Cunliffe said that there was evidence to suggest that demand in the housing market will not immediately fall way when the government withdraws its stamp duty cut on properties beneath £500k later this year, and that the measures would bite as “they are intended to” if prices continued to spiral.

Cunliffe also used his speech to the Law Society property section convention to admit for the first time that interest rates were potentially as significant a driver of house prices as lack of supply. He said a 1% increase in interest rates acted to reduce prices by anything between 2 and 11%.

“There is substantial evidence that credit conditions – both the cost and the availability – have played a leading role in driving house prices in the UK,” he added.

His comments came yesterday prior to the release of the latest official government mortgage lending statistics.

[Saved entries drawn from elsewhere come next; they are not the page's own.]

First-principles data

Cs2Hg3Pb2S8 (P-1)
functional: HSE06
E_f: -0.46 eV per atom

In3Al2N2P3 (R3m)
functional: r2SCAN
E_f: -0.37 eV per atom

Ru2PtNi (Pmmm)
functional: HSE06
remark: doubtful: it includes the strain energy of another functional's geometry
E_f: 0.18 eV per atom

ZrHf2S3Se3 (P3m1)
functional: optB88-vdW
E_f: -1.65 eV per atom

These showed that, while the number of loans advanced fell back in April from the March figure – the month that had originally been the stamp duty deadline – the seasonally adjusted figure of 117,860 loans was the highest April number since 2007.

The figure was almost three times the number of loans advanced last April during the height of the 2020 lockdown, but also 21% above the figure for April 2019.

Official house price data this week showed that prices in March were on average more than 10% up on the same month in 2020, the first experience of double-digit price inflation since the financial crash.

Iain McKenzie, CEO of The Guild of Property Professionals, said the lending data was “startling”, demonstrating “the impact of the stamp duty holiday and millions of people reappraising their situation”.